Meanwhile, she says, her dad – a public employee who was once able to afford dinners out and vacations with four kids – is struggling more now with just one child left at home.

Opponents paint Walker as cold-hearted and opportunistic, caring more about business interests than Wisconsinites. Those close to him say that’s a misstatement of his character, and of his governing principle of removing barriers to prosperity – teaching a man to fish, rather than giving him one, as the Chinese proverb goes.

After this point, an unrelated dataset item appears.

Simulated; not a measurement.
{"fragment": "cyclo[C(CH3)CH2CH2CHCH]", "formula": "C6H9", "face": "Pt(111)", "about": "Part of a network of reactions for the thermal atomic layer deposition of Pt on itself. The slab was cut from the crystal at rev-vdW-DF2's lattice (a = 3.954 Å), and is 6.8 Å thick, with its lowest 50% of atoms held. In rev-vdW-DF2's tests of this slab with Cl, CO and an adatom, a finer k-mesh than the energies' moved an energy of adsorption by up to 0.02 eV (1.5%), a wider cell (where the site was the same) by 0.03 eV (1.7%), and more held layers by 0.04 eV (2.7%), where the percentages are of those energies' mean size.", "method": "Plane-wave PAW DFT. rev-vdW-DF2 made the structures and vibrations, from starts that learned potentials proposed, and r²SCAN+rVV10, optB88-vdW and RPBE are single points on those structures. optB88-vdW is close kin to rev-vdW-DF2, so their agreement shows little, and RPBE has no dispersion, so it binds large fragments too weakly. A star marks what is adsorbed. Each fragment is alone in its cell on a clean face, where a film that grows is crowded and rough. Energies are electronic, with no zero-point energy unless they say so. The slab is Pt76, with its lowest 38 atoms held, in a cell of 1.29 nm² by 25 Å, with a dipole correction. Its k-mesh is 2×2 shifted for structures and 3×3 shifted for energies, which are extrapolated from a Gaussian smearing of 0.2 eV. Each energy had a search for lower electronic states. rev-vdW-DF2's also tested for a magnet, and the other methods have spin only where it found one. Free molecules and solids were relaxed in rev-vdW-DF2 too, in cells and meshes of their own, and each method has one cutoff for them and the slab. Atoms count as bonded within 1.22 times the sum of their covalent radii plus 0.1 Å, and hollows of different stacking aren't told apart.", "search": "The learned potential PET-MAD relaxed 112 starts, which were made by docking it at random sites. It then tried 96 changes to the lowest. Another learned potential relaxed 144 more starts. DFT relaxed 2 of the proposed structures.", "known_errors": ["Against 9 binding energies of H, O and small molecules on Ru, Rh and Ir, derived from measurements, the mean absolute error was 0.33 eV (29% of the mean size) in rev-vdW-DF2, 0.49 (43%) in r²SCAN+rVV10, 0.33 (29%) in optB88-vdW and 0.29 (25%) in RPBE. In rev-vdW-DF2, all of them were too strong. RPBE's error is mostly that of NH₃ and two alkanes, which it binds too weakly or not at all. In rev-vdW-DF2, 7 differences between them of over 0.2 eV (0.61 on average) were 25% off, and 100% had the right sign. So rev-vdW-DF2 missed our pass mark (0.2 eV and 25%, with differences under 50% off and 85% right in sign). Trends between faces are barely tested. No measured case had a halogen, a precursor or a large ligand, or was on Mo or a compound.", "A random 75 early fragments were searched again, about three times as hard and from another seed. In rev-vdW-DF2 that found a state over 0.1 eV lower (3% of a mean formation energy) in 6 of them, by at most 0.8 eV. The larger ones among them had had about 50 to 65 starts on PET-MAD, where later ones have 112."], "first_starts_that_became_something_else_on_PET-MAD": {"cyclo[C(CH3)CCHCH2CH2]* + H*": 15, "cyclo[C(CH3)CH2CH2CCH]* + H*": 1}, "formation_energy_eV": {"reaction": "6 CH4(g) → cyclo[C(CH3)CH2CH2CHCH]* + 7.5 H2(g)", "rev-vdW-DF2": 3.86, "r²SCAN+rVV10": 4.21, "optB88-vdW": 3.89, "RPBE": 6.2, "range": "2.34 eV, 52% of their mean size (0.35 eV without RPBE)", "signs": "agree"}, "in_rev-vdW-DF2": {"bonded": "C to 1 Pt (×3)", "bonds_to_the_slab_Å": {"C5–Pt(s)": [2.14], "C6–Pt(s)": [2.15], "C8–Pt(s)": [2.11]}, "own_bonds_Å": {"C1–C5": 1.51, "C5–C6": 1.51, "C6–C8": 1.5, "C8–C10": 1.52, "C5–C13": 1.54, "C10–C13": 1.54}, "bader_charge_e": 0.14, "bader_charges_e": {"C1": 0.02, "C5": -0.03, "C6": -0.07, "C8": -0.04, "C10": 0.04, "C13": 0.02}, "work_function_eV": {"clean": 5.95, "with_it": 5.01}, "d_band_centre_of_the_bonded_atoms_when_clean_eV": -2.18, "largest_move_of_a_slab_atom_Å": 0.2, "wavenumbers_cm-1": "67 106 134 175 233 236 282 340 409 446 560 617 687 764 772 854 882 904 919 962 983 1008 1056 1094 1126 1148 1187 1208 1214 1283 1289 1343 1397 1406 1411 1422 2860 2901 2914 2915 2920 2946 2982 2994 2999", "poses_and_their_eV_above_it_on_the_structures_mesh": [["C to 1 Pt (×3)", 0.0], ["C to 1 Pt (×3)", 0.14]], "structure_Å": "C1 0.00 0.00 2.88; H2 -0.08 -0.98 2.38; H3 1.06 0.31 2.87; H4 -0.30 -0.14 3.94; C5 -0.90 1.04 2.25; C6 -2.35 0.66 2.08; H7 -2.71 -0.20 2.67; C8 -3.12 1.94 2.17; H9 -4.18 1.83 2.44; C10 -2.32 2.91 3.03; H11 -2.70 2.82 4.06; H12 -2.44 3.96 2.74; C13 -0.86 2.41 2.96; H14 -0.19 3.13 2.47; H15 -0.45 2.27 3.98; Pt(s) -0.45 1.36 0.19; Pt(s) -2.71 -0.23 0.17; Pt(s) -3.11 2.52 0.14"}, "run_times": ["a search for a fragment's poses with the learned potential PET-MAD (91 atoms): 610 s on 16 vCPUs (AMD EPYC).", "relaxations with a learned potential, and not DFT (91 atoms): 7 s on one shared H100.", "rev-vdW-DF2 relaxation of a slab, 3 runs (76 to 91 atoms): 85 to 306 s each on 16 vCPUs (Intel Xeon).", "rev-vdW-DF2 single point on a slab, with a search for lower electronic states, 3 runs (76 to 91 atoms): 26 to 571 s each on 16 vCPUs (AMD EPYC).", "r²SCAN+rVV10 single point on a slab, with a search for lower electronic states, 2 runs (76 to 91 atoms): 201 to 790 s each on 16 vCPUs (AMD EPYC, Intel Xeon).", "optB88-vdW single point on a slab, with a search for lower electronic states, 2 runs (76 to 91 atoms): 106 to 235 s each on 16 vCPUs (AMD EPYC, Intel Xeon).", "RPBE single point on a slab, with a search for lower electronic states, 2 runs (76 to 91 atoms): 88 to 96 s each on 16 vCPUs (AMD EPYC, Intel Xeon).", "rev-vdW-DF2 force constants of an adsorbate by finite differences in the DFT code, 3 runs (91 atoms): 767 to 1,388 s each on 16 vCPUs (AMD EPYC, Intel Xeon)."]}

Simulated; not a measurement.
{"formula": "C12H17NO3", "space_group": "P-1", "property": "relaxed structure and formation energy", "method": {"name": "r²SCAN+rVV10", "program": "dft", "known_error": "On molecular and organic crystals with hydrogen in our tests, none with a Hubbard U, it put 14 formation energies 0.1 eV per atom below their measured enthalpies, and made volumes 5% too small, on average. Its competing phases and elements may have used any of our builds. Put on one zero, their energies agreed within 0.13 meV per atom in nine of ten, but about one magnetic run in fifty ended in another state."}, "notes": ["DFT took every step of the relaxation. No distortion of lower symmetry was looked for, except any that an order of spins or orbitals brings, so the crystal may be unstable against one.", "The hull is built from a list of measured and predicted phases of these elements, in the same method. Most of those were relaxed by a learned potential and then loosely by DFT, which in a few left the potential's cell as it was.", "The formation energy leaves out zero-point energy, which matters with so much hydrogen.", "The cohesive energy is relative to free atoms, and not to free molecules.", "An organic compound can lie far above the hull and still keep, since its bonds change only over high barriers.", "The groups are judged by their atoms' distances, and leave out bonds to metals.", "A label such as C1 counts that element's sites, in the structure's order.", "The formation energy is relative to graphite, H₂ molecules, O₂ molecules and N₂ molecules.", "Our list of phases has no other structure of this formula, so none was compared.", "In a crystal of molecules, the gap in r²SCAN+rVV10 was typically 35 to 45% narrower than by G₀W₀ in our tests."], "values": {"formation_energy_eV_per_atom": -0.226, "energy_above_hull_meV_per_atom": 190, "cohesive_energy_eV_per_atom": 4.64, "band_gap_eV": 4.03, "gap_is_direct": false, "least_direct_gap_eV": 4.06, "density_g_per_cm3": 1.29, "volume_Å3_per_atom": 8.7, "magnetic_order": "none", "covalent_groups_of_non_metals_per_formula_unit": {"C12H17NO3": 1}, "dimensions_of_bonding": 0, "is_polar": false, "nearest_neighbours_Å": {"H–O": 0.99, "C–H": 1.08, "C–O": 1.21, "C–C": 1.39, "O–N": 1.45}, "neighbours": {"C1": "3 C (1 at 1.39, 1 at 1.41 and 1 at 1.50 Å)", "C2, C4, C5 and C8": "1 H at 1.08 Å and 2 C at 1.39 Å (C–C–C 119 to 121°)", "C3, C10 and C12": "3 H at 1.09 Å and 1 C at 1.49 to 1.53 Å", "C6": "2 H at 1.09 Å (109° apart), 1 N at 1.47 Å and 1 C at 1.50 Å (N–C–C 108°)", "C7": "1 O at 1.35 Å and 2 C at 1.39 and 1.41 Å", "C9": "1 H at 1.10 Å, 1 N at 1.48 Å and 2 C at 1.52 and 1.53 Å", "C11": "2 O at 1.21 and 1.36 Å and 1 C at 1.49 Å", "H1, H2, H3, H4, H5, H6, H7, H8, H9, H10, H11, H12, H13, H14, H16 and H17": "1 C at 1.08 to 1.10 Å", "H15": "1 O at 0.99 Å, facing 1 N at 1.85 Å (O–H···N 142°)", "O1": "1 C at 1.21 Å", "O2": "1 H at 0.99 Å and 1 C at 1.35 Å", "O3": "1 C at 1.36 Å and 1 N at 1.45 Å (C–O–N 112°)", "N": "1 O at 1.45 Å and 2 C at 1.47 and 1.48 Å"}, "lowest_mixture_of_other_formulas": [{"formula": "CH4", "space_group": "I-43m", "share_of_atoms": 0.303, "formation_energy_eV_per_atom": -0.258, "structure_is_from": "the Materials Project"}, {"formula": "C", "share_of_atoms": 0.303}, {"formula": "NH3·H2O", "space_group": "Pbca", "share_of_atoms": 0.212, "formation_energy_eV_per_atom": -0.675}, {"formula": "H2O", "space_group": "R-3", "share_of_atoms": 0.182, "formation_energy_eV_per_atom": -1.067, "structure_is_from": "the Materials Project"}], "energy_above_that_mixture_meV_per_atom": 190}, "structure": {"cell": {"a": 6.81, "b": 9.181, "c": 9.68, "alpha": 78.93, "beta": 89.15, "gamma": 75.39}, "sites": [["C", "2i", 0.0633, 0.1395, 0.2889], ["C", "2i", 0.093, 0.5519, 0.8344], ["C", "2i", 0.0914, 0.7924, 0.1501], ["C", "2i", 0.1156, 0.3877, 0.1833], ["C", "2i", 0.1449, 0.799, 0.733], ["C", "2i", 0.1506, 0.9762, 0.3613], ["C", "2i", 0.1946, 0.2344, 0.2459], ["C", "2i", 0.2245, 0.645, 0.7931], ["C", "2i", 0.257, 0.8787, 0.1418], ["C", "2i", 0.2915, 0.3997, 0.5099], ["C", "2i", 0.3923, 0.2437, 0.5913], ["C", "2i", 0.4453, 0.8011, 0.0719], ["H", "2i", 0.0538, 0.1401, 0.8204], ["H", "2i", 0.0337, 0.9124, 0.3799], ["H", "2i", 0.0702, 0.7638, 0.0477], ["H", "2i", 0.1518, 0.4321, 0.8826], ["H", "2i", 0.1443, 0.3986, 0.4691], ["H", "2i", 0.1973, 0.9953, 0.0811], ["H", "2i", 0.1346, 0.6855, 0.2278], ["H", "2i", 0.2199, 0.4582, 0.1492], ["H", "2i", 0.2202, 0.9749, 0.4629], ["H", "2i", 0.246, 0.8727, 0.7018], ["H", "2i", 0.3854, 0.4321, 0.4228], ["H", "2i", 0.3875, 0.6003, 0.8087], ["H", "2i", 0.2739, 0.4843, 0.5776], ["H", "2i", 0.4121, 0.8065, 0.9611], ["H", "2i", 0.4322, 0.068, 0.2824], ["H", "2i", 0.5017, 0.3197, 0.8778], ["H", "2i", 0.432, 0.1432, 0.9206], ["O", "2i", 0.3199, 0.1346, 0.6156], ["O", "2i", 0.3982, 0.1816, 0.2669], ["O", "2i", 0.4184, 0.7588, 0.3636], ["N", "2i", 0.3175, 0.9063, 0.2784]], "relaxed_in": "r²SCAN+rVV10", "before_relaxation": {"source": "a measured one from the Crystallography Open Database", "space_group": "P-1", "cell": {"a": 6.93, "b": 9.597, "c": 10.169, "alpha": 80.1, "beta": 89.94, "gamma": 73.22}, "sites": [["C", "2i", 0.0698, 0.1388, 0.2865], ["C", "2i", 0.0916, 0.5667, 0.8344], ["C", "2i", 0.1066, 0.7752, 0.1702], ["C", "2i", 0.1119, 0.3698, 0.1823], ["C", "2i", 0.1375, 0.7981, 0.7311], ["C", "2i", 0.157, 0.9822, 0.3542], ["C", "2i", 0.1949, 0.2272, 0.2411], ["C", "2i", 0.2174, 0.6511, 0.7901], ["C", "2i", 0.2455, 0.872, 0.15], ["C", "2i", 0.284, 0.3836, 0.5188], ["C", "2i", 0.394, 0.2334, 0.5986], ["C", "2i", 0.43, 0.8055, 0.0751], ["H", "2i", 0.009, 0.175, 0.786], ["H", "2i", 0.057, 0.933, 0.365], ["H", "2i", 0.063, 0.764, 0.085], ["H", "2i", 0.147, 0.468, 0.873], ["H", "2i", 0.159, 0.421, 0.556], ["H", "2i", 0.168, 0.959, 0.099], ["H", "2i", 0.171, 0.682, 0.222], ["H", "2i", 0.198, 0.428, 0.149], ["H", "2i", 0.215, 0.981, 0.44], ["H", "2i", 0.224, 0.856, 0.7], ["H", "2i", 0.259, 0.371, 0.428], ["H", "2i", 0.36, 0.608, 0.801], ["H", "2i", 0.363, 0.448, 0.516], ["H", "2i", 0.39, 0.783, 0.996], ["H", "2i", 0.434, 0.073, 0.3], ["H", "2i", 0.489, 0.286, 0.869], ["H", "2i", 0.491, 0.129, 0.939], ["O", "2i", 0.3341, 0.1273, 0.6164], ["O", "2i", 0.3983, 0.1726, 0.2564], ["O", "2i", 0.4229, 0.7664, 0.3579], ["N", "2i", 0.3163, 0.9057, 0.2753]]}}, "measured": ["The calculation began from the structure of COD 2005328 (Hussain and Ul-Haque, Acta Crystallographica C, 1996, doi:10.1107/S0108270196003332)."], "notes_on_the_results": {"notes": ["Its volume ends 10% smaller than in the measured structure from which it began. The calculation leaves out thermal and zero-point expansion.", "The strongest bonds, judged by their lengths, form separate C₁₂H₁₇O₃N groups, and the shortest contact between those is H–H at 2.29 Å. Between atoms other than H it is C–O at 3.16 Å.", "No moments survive from a start with parallel spins.", "The band gap is indirect, from the zone-boundary point k = (0.5, 0.5, 0) to a point near k = (0.24, 0.44, −0.03). At their nearest, the two edges' k-points lie 0.24 Å⁻¹ apart. The least direct gap lies at a point near k = (0.39, 0.42, −0.07). Here k is in the reciprocal axes of the conventional cell."]}, "run_times": {"relaxation_and_ground_state": ["The learned potential PET-MAD, first guess at the structure, which DFT may not use (66 atoms): 71 s on 4 vCPUs (AMD EPYC).", "r²SCAN+rVV10 single point, 2 runs (66 atoms, spin-polarised): 20 s (16 k-points) and 22 s (18 k-points) on 16 vCPUs (Intel Xeon).", "r²SCAN+rVV10 relaxation, 7 runs (66 atoms): from 9 s (12 k-points, 2 steps) to 75 s (24 k-points, 11 steps) on 16 vCPUs (Intel Xeon), summing to 4.5 min.", "r²SCAN+rVV10 single point with band energies, 3 runs (66 atoms, 24 k-points): from 16 s (bands at 15 k-points) to 46 s (bands at 40 k-points) on 16 vCPUs (Intel Xeon), summing to 89 s.", "Together these used 1.9 vCPU-hours."]}}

“If you despise Scott Walker, you do not understand him,” says state Rep. Joel Kleefisch (R), responding to texts from the governor during an interview. “I believe the governor’s vision and what the legislature has been able to accomplish is truly to give every man, woman, and child of this state the best opportunity to succeed.”

Senator Shilling, the minority leader, says the Republican legislature has too often ceded its power to the executive. That’s fine for Republicans, so long they hold the governor’s seat, too, but it undermines the institution.

“We always remind them – the pendulum will swing back,” she says. “Someday, you may regret that, giving away your authority.”

So long as Walker is in power, though, he is likely to stick to his conservative guns. Speaker of the Assembly Robin J. Vos, one of the first to endorse Walker’s gubernatorial ambitions, knows that as well as anyone. In the latest budget negotiations, he and other Assembly Republicans were at odds with the governor over how to address the $1 billion deficit in the state’s Transportation Fund, with the governor adamantly refusing to raise taxes even slightly, despite Wisconsin’s roads being ranked 49th out of 50.  

“He is like the Rock of Gibraltar in a typhoon,” says Speaker Vos.